SURREY – A playground shove during recess at a private school in South Surrey in 2008 set in motion an epic civil court battle involving a small army of lawyers and complicated legal issues that were still being sorted out in B.C. Supreme Court as recently as last month.
The lawsuit, Gu v. Friesen, dealt with a roughhousing incident involving three Grade 6 students at Southridge School on Nov. 21, 2008. The plaintiff, Jacqueline Gu, was 11 at the time.
She had been carrying her friend Elizabeth Tichelman piggyback when another student, Liam Friesen, also 11, pushed Elizabeth from behind. Jacqueline lost her balance, she and Elizabeth fell, and Jacqueline’s elbow was fractured.
Jacqueline’s litigation guardian, Bei Xin Gu, launched a lawsuit on her behalf, seeing as children can’t sue.
The lawsuit claimed Liam was negligent for causing the injury. Southridge was also sued for allegedly failing to provide adequate recess supervision and ensure the school ground was safe for the plaintiff, as required by Section 37 of the Occupiers Liability Act.
Liam’s parents, Leighton and Colleen Friesen, were also sued for allegedly failing to instruct their son in “proper behaviour.”
This in turned triggered third party claims by Liam and his parents and by Southridge, against each other.
It gets more complicated. For their part, the Friesens filed thirdparty notice against Elizabeth and her mom Tracy Tichelman, claiming Elizabeth knew, or ought to have known, that the activity she participated in – namely, piggybacking – was likely to cause injury to her fellow student.
Elizabeth’s mom, it was alleged, “failed to instruct her daughter to avoid such behaviour.”
The children testified three years after the fact, at a four-day-long trial in Vancouver in 2011, with Justice Terry Schultes presiding.
Schultes found Liam liable but found no basis to find his parents liable.
“Here the evidence was of appropriate efforts by Mr. and Mrs. Friesen to discipline Liam when required for any misbehaviour at home,” the judge noted. “There was no previous conduct by him at home or school that would have enabled them to foresee and act to prevent his negligent pushing of Jacqueline.”
Schultes also dismissed Jaqueline’s claims against Southridge, as well as the third-party claims. He didn’t mention any monetary amount or award in his reasons for decision.
Last May, the case was before Schultes once again. This time, the Tichelmans applied for an order of special costs against the Friesens, or an order giving effect to
their formal order to settle, by an award of double costs. Generally, the loser pays for the winner’s court costs.

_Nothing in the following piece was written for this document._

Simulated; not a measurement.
{"formula": "BaFe2IrO6(O2)", "space_group": "P-1", "property": "surface energy and work function", "of": {"face": "(0 0 1)", "terminations": ["O, with FeO at 0.11 Å beneath it as cut", "O, with Ba at 0.44 Å beneath it as cut"]}, "method": {"name": "r²SCAN on a slab", "program": "dft", "known_error": "In our r²SCAN tests on four faces of Fe and Ni, work functions were 0.25 to 1.0 eV too low, and Fe's mean surface energy matched measurement; other magnets' are untested."}, "notes": ["The slab was started in the crystal's magnetic order, and no other was tried at the face.", "The surface stress is rough: in our test on one face of a metal, it went from 0.8 to 1.9 N/m with the mesh and the thickness.", "The moments are sizes, for each element's outermost atoms, however deep those lie. Each is within a sphere whose radius is about 0.4 of its atom's shortest bond, so a change in that bond at the face changes the value by that alone.", "The cut breaks 9.9 Ba–O (2.61 to 2.74 Å) and 5.0 Fe–O (1.97 Å) bonds per nm², for the two new faces together.", "The slab's two sides differ, so its energy and stress are their means, and any pair of numbers is in the order of the terminations.", "The slab's atoms weren't shaken in DFT, so any distortion that orders the orbitals at the face may have been missed. In our tests with a U on six faces whose ions have a choice of orbitals, shaking lowered two surface energies, by 12 and 23%.", "The slab is bare and stoichiometric. A learned potential (PET-OMat) chose its cut and starting positions, from which r²SCAN relaxed it, with its middle held. A reconstruction may have been missed, and no other thickness was tried.", "The values leave out spin–orbit coupling.", "The remaining notes are on the crystal's structure and ground state.", "Without a U, r²SCAN can turn an insulating oxide or halide with moments into a metal.", "The magnetic orders were compared without spin–orbit coupling, which is strong on Ir, and can change which is lowest.", "r²SCAN can give a metal moments that are too large, or that the real one lacks, and can choose the wrong order."], "caution": "Some of these results are doubtful; see the notes after them.", "values": {"mean_surface_energy_J_per_m2": 0.78, "work_function_eV": [5.68, 3.16], "mean_tensile_surface_stress_averaged_over_directions_N_per_m": 0.1, "outer_atoms_move_out_from_slab_middle_A": [{"O": -0.11}, {"O": 0.03}], "moment_within_spheres_of_topmost_atoms_μB": [{"Fe": 2.63, "Ir": 0.64}, {"Fe": 3.1, "Ir": 0.55}], "their_moment_within_spheres_in_the_crystal_μB": [{"Fe": 3.16, "Ir": 0.57}, {"Fe": 3.16, "Ir": 0.57}]}, "structure": {"cell": {"a": 4.47, "b": 4.52, "c": 7.598, "alpha": 94.61, "beta": 90.35, "gamma": 91.75}, "sites": [["Ba", "1a", 0, 0, 0], ["Fe", "2i", 0.497, 0.483, 0.3152], ["Ir", "1b", 0, 0, 0.5], ["O", "2i", 0.209, 0.2316, 0.7007], ["O", "2i", 0.2104, 0.1857, 0.3114], ["O", "2i", 0.2944, 0.7042, 0.5004], ["O", "2i", 0.4858, 0.3826, 0.0583]], "relaxed_in": "r²SCAN", "starting_structure": "a calculated one from the Alexandria database", "slab": {"atoms": 48, "thickness_A": 15.1, "surface_cell": {"a": 4.52, "b": 8.94, "gamma": 88.2}}}, "ground_state": {"method": "r²SCAN", "program": "dft", "energy_above_hull_meV_per_atom": 151, "magnetic_order": "ferrimagnetic", "kind_of_order_is_decided_in_this_method": false}, "notes_on_the_results": {"notes": ["In r²SCAN+U (U = 2.5 eV on Fe) the crystal is a metal. Here it's relaxed and cut without the U, which our slabs keep only for closed shells, or for magnets with a clear gap. The slab's d or f electrons may still have settled in other orbitals than the crystal's, which isn't checked directly.", "Another cut of this face gives 0.39 J/m².", "The remaining notes are on the crystal's structure and ground state.", "The crystal's relaxation began in space group C2/m with 12 atoms in the primitive cell, and didn't keep that symmetry.", "The magnetic order is undecided, since the lowest states are too close to rank with confidence."]}, "run_times": {"this_property": ["The learned potential PET-OMat, first guess at the structure, which DFT may not use (24 atoms): 16 s on 4 vCPUs (Intel Xeon).", "The learned potential PET-OMat, screening and relaxations of candidate slabs, 4 runs: from 2.5 min (at most 96 atoms, 1 face) to 14 min (at most 96 atoms, 12 faces) on 16 vCPUs, summing to 24 min.", "r²SCAN relaxation in a fixed cell, 4 runs (spin-polarised, cell with vacuum): from 3.1 min (48 atoms, 40 k-points, 6 steps) to 5.1 min (96 atoms, 15 k-points, 8 steps) on 16 vCPUs (AMD EPYC), summing to 15 min.", "r²SCAN single point, 8 runs (spin-polarised): from 1.7 min (24 atoms, 756 k-points) to 7.5 min (96 atoms, 36 k-points, cell with vacuum) on 16 vCPUs, summing to 29 min.", "Together these used 18 vCPU-hours.", "These runs were for 4 cuts of its faces together."]}}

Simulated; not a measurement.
{"formula": "RhPtZn", "space_group": "Cm", "property": "optical response and colour of a metal", "method": {"name": "r²SCAN", "program": "dft", "known_error": "In our tests on 21 metals, its reflectance near 633 nm missed the measured one by 4 percentage points in the median, but by 19 to 28 in copper, TiN and AuAl₂, and in an earlier test by 38 in VN."}, "notes": ["The spectrum is that of independent particles, without local fields or spin–orbit coupling. The free electrons' damping isn't calculated, but taken as 0.1 eV. The transitions between bands are smeared by 0.1 eV, and their lifetimes, which would smooth peaks and dips, are left out.", "A reflectance is a flat surface's at normal incidence, and the colour is that of its mirror reflection in daylight. They and ε are means over polarisations. The film is free-standing and has that mean ε, and the sunlight is AM1.5G. The sphere is far smaller than the wavelength, and a value for a range is a mean over photon energy.", "The lowest plasmon is taken as the first energy at which ε₁ rises through zero with an ε₂ under 2, or under 5 if that zero is sharp. The strongest peak of energy loss can lie far higher. Over 8 eV ε₁ often grazes zero, so the plasmon can be many eV wide, and another zero could have counted. Its energy hasn't been tested against measurement."], "values": {"unscreened_plasma_energy_of_free_electrons_eV": 5.8, "least_unscreened_plasma_energy_over_polarisations_eV": 4.68, "polarisation_of_plasmon_and_onset": "in the direction in which the crystal conducts best", "lowest_plasmon_eV": 21.27, "interband_onset_eV": null, "reflectance_percent": {"450 nm": 61, "550 nm": 67, "633 nm": 69, "650 nm": 70}, "permittivity_at_633_nm": {"ε1": -14, "ε2": 22}, "interband_ε2": {"0.5 eV": 119, "0.75 eV": 78, "1 eV": 50, "1.25 eV": 37, "1.5 eV": 28, "2 eV": 21, "3 eV": 12, "5 eV": 6.3}, "plasmonic_quality_−ε1/ε2_at_633_nm": 0.62, "colour_CIELAB": {"L*": 85, "a*": 0, "b*": 5, "C*": 5}, "sunlight_absorbed_by_an_opaque_piece_percent": 28, "daylight_through_a_10_nm_film_percent": 21, "width_of_hyperbolic_range_eV": 0.0, "absorption_of_a_small_sphere_in_water_um2_per_um3": {"400 to 700 nm": 16, "700 to 1350 nm": 3.2}, "mean_interband_ε2_from_800_to_2500_nm": 57}, "structure": {"cell": {"a": 14.029, "b": 2.749, "c": 4.635, "beta": 108.21}, "sites": [["Rh", "2a", 0, 0, 0], ["Rh", "2a", 0.3329, 0, 0.7005], ["Pt", "2a", 0.5001, 0, 0.5007], ["Pt", "2a", 0.6742, 0, 0.3216], ["Zn", "2a", 0.1637, 0, 0.8194], ["Zn", "2a", 0.8392, 0, 0.1914]], "relaxed_in": "r²SCAN", "starting_structure": "a calculated one from the Alexandria database"}, "ground_state": {"method": "r²SCAN", "program": "dft", "energy_above_hull_meV_per_atom": 78, "magnetic_order": "none"}, "notes_on_the_results": {"notes": ["The free electrons' plasma energy is 5.80 eV (7.3 along b, 5.1 at 29° from c and 4.7 at 11° from a). The plasmon is given for light polarised in the direction in which the crystal conducts best. That polarisation's ε₁ first rises through zero at 5.52 eV, but with an ε₂ of 6.0 that is too damped to count as a plasmon. The lowest zero that is sharp, or has little loss, is the plasmon at 21.27 eV.", "For light polarised in the direction in which the crystal conducts best, the ε₂ of the transitions between bands is already over 1 at 0.3 eV, the lowest energy that is looked at, so no onset is given. A clear window, in which it stays under 1 just above the plasmon, is looked for only where the plasmon lies under 5 eV.", "At 633 nm, depending on the polarisation, the reflectance runs from 67 to 72%, a contrast of 5 points.", "The absorption of a small sphere of it in water has no strong, clear peak between 0.5 and 5 eV, but rises to 78 μm² per μm³ by 5 eV. The sphere's plasmon needs ε₁ near −3.5 and a small ε₂.", "From 5.53 eV to 5.65 eV, ε₁ is negative for one polarisation and positive for another. But to count as hyperbolic it has to be larger in size than ε₂ in both, and no such range is 0.05 eV wide. Within that stretch it comes nearest at 5.60 eV, where ε is −1.5 + 5.5i perpendicular to the ab plane and 0.09 + 6.2i along b."]}, "run_times": {"this_property": ["r²SCAN single point with independent-particle optics (6 atoms, 768 k-points, 384-point k-mesh for the optics, 97 bands, k·p interpolation between the k-points): 5.5 min on 4 vCPUs (Intel Xeon)."]}}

The Friesens had offered to drop their claim against Tracy Tichelman in August 2011 providing she didn’t pursue costs against them but their lawyer stipulated that if Mr. and Mrs. Friesen were found liable, he’d argue that all of the parents should be. The Tichelmans declined the offer.
“In the same email the Friesens’ counsel advised that he was not inclined to discontinue against Elizabeth in view of her apology to the school principal for her conduct,” Schultes noted, in his Feb. 7 reasons for judgement on costs.
The Tichelmans had made an offer to settle with the Friesens in September 2011. They offered to waive costs in return for discontinuances against both mother and daughter, granted that the offer was accepted within seven days. Otherwise they wouldn’t waive their costs but rather would seek special costs at trial.
The Friesens eventually discontinued their third-party claim against Tracy Tichelman and didn’t pursue their thirdparty claim against Elizabeth Tichelman. Schultes declined to order double costs. Tracy Tichelman received party and party costs until the date the notice of discontinuance was filed. Elizabeth Tichelman received party and party costs for the whole proceeding.
“The Friesens have had substantial success in this application and are entitled to their costs with respect to it,” he added.